[About this task]
Would you please copy each line of the data in which the string "Pnma" occurs?

(Excerpted data begins)

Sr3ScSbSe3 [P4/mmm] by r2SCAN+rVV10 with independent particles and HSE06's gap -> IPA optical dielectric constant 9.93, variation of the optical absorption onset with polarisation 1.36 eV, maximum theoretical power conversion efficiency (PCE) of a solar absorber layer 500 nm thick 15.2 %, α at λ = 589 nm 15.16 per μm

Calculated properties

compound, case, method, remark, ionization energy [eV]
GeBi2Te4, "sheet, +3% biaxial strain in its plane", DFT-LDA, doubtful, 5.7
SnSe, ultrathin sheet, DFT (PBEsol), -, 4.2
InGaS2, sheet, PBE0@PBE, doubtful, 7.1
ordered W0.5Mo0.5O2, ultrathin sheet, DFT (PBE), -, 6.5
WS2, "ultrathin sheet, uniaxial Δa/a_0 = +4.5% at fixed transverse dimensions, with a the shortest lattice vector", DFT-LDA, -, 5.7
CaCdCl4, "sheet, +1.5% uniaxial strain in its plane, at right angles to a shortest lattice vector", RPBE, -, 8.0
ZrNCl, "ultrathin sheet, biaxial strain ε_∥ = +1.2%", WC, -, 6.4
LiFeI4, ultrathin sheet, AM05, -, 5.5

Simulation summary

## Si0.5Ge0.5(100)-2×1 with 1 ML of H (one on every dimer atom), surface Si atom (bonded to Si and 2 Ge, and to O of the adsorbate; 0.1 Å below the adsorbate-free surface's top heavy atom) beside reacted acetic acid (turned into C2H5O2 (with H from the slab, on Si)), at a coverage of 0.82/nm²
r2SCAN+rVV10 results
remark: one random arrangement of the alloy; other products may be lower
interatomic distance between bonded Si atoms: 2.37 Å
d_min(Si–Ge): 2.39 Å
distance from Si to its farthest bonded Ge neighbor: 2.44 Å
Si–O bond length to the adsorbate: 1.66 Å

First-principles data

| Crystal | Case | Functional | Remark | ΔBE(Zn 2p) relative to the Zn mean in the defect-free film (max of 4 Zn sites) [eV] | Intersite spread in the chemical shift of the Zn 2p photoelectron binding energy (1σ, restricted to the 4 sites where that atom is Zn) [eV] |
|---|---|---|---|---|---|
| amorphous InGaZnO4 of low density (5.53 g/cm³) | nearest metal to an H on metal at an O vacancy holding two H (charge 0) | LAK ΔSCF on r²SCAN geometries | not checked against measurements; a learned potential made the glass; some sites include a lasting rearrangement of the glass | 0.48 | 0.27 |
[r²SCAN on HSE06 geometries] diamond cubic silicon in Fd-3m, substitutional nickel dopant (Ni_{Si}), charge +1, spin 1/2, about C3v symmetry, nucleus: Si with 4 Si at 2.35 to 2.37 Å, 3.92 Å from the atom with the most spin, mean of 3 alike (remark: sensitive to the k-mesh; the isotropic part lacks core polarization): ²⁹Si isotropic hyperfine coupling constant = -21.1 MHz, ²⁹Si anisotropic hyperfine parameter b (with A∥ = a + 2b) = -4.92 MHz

(Excerpted data ends)
(Excerpted data begins)

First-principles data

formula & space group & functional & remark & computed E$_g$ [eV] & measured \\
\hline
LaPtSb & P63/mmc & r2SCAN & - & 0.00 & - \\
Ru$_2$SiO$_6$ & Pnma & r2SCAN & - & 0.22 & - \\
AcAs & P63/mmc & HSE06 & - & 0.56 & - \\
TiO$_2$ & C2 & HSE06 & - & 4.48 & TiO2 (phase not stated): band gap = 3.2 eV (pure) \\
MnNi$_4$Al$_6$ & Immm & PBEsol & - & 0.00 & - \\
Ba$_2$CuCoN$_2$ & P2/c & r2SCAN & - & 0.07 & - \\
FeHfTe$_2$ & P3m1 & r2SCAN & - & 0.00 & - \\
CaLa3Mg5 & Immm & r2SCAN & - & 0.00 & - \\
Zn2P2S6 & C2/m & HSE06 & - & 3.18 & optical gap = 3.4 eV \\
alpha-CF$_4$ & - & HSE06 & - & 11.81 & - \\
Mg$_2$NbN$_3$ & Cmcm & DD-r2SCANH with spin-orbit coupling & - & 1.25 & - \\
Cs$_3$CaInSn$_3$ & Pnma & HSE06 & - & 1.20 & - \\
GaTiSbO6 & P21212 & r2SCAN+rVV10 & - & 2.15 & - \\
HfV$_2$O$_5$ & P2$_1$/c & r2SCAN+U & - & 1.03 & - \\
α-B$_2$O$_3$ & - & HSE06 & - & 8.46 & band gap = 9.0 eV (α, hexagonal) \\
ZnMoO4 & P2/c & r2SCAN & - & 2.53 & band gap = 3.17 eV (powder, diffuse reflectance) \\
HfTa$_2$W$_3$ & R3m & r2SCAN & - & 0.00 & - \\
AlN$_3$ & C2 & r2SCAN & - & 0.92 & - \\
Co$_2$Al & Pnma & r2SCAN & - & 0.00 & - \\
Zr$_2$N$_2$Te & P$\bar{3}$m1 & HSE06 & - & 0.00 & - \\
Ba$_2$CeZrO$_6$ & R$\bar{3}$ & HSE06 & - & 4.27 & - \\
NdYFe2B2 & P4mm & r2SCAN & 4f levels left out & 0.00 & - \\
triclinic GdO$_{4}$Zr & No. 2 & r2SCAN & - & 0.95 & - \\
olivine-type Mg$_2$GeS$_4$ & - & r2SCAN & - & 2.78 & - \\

(Excerpted data ends)
(Excerpted data begins)

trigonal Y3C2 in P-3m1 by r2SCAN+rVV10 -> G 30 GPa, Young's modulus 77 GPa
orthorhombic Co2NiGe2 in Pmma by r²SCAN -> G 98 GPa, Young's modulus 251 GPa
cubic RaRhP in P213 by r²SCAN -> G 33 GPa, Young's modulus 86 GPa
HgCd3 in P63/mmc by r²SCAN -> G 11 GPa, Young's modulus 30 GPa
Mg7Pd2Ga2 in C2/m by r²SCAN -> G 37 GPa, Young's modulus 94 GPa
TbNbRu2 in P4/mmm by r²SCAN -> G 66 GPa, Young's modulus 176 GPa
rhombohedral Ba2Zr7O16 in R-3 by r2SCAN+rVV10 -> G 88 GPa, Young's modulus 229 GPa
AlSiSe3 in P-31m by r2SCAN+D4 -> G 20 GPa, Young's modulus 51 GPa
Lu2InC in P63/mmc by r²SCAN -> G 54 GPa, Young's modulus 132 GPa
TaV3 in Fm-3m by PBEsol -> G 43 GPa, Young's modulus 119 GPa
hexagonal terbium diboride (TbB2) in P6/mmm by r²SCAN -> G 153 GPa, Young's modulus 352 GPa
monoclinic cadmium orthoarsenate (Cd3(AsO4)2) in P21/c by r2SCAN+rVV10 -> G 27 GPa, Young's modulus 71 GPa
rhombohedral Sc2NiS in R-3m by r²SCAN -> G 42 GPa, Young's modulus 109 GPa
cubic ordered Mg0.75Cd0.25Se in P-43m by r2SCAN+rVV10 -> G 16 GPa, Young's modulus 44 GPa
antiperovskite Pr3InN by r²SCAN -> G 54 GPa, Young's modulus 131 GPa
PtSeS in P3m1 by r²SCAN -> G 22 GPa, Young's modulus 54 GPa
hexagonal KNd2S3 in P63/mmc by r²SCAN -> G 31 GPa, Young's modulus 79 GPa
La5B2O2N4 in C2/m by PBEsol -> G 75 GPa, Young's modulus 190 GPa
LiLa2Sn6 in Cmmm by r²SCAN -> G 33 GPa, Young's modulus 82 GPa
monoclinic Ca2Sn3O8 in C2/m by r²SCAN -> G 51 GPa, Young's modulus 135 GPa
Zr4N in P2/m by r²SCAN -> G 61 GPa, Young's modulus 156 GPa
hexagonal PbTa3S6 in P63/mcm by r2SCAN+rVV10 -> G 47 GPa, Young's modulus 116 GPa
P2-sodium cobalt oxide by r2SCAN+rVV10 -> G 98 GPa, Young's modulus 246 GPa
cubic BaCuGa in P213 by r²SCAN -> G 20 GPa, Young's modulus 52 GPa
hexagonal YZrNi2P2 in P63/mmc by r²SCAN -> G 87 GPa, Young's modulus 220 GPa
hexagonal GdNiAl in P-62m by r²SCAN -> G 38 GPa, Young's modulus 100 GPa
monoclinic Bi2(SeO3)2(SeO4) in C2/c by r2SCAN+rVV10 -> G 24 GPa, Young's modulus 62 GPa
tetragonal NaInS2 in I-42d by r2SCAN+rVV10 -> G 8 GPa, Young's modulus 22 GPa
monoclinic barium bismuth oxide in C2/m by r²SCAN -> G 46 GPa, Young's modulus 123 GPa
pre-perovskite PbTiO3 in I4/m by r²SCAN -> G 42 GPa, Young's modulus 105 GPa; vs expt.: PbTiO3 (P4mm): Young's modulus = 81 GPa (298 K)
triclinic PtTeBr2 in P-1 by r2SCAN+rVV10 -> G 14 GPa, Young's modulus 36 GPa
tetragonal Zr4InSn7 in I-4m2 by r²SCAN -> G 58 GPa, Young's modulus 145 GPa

(Excerpted data ends)

[Task answer]
Ru$_2$SiO$_6$ & Pnma & r2SCAN & - & 0.22 & - \\
Cs$_3$CaInSn$_3$ & Pnma & HSE06 & - & 1.20 & - \\
Co$_2$Al & Pnma & r2SCAN & - & 0.00 & - \\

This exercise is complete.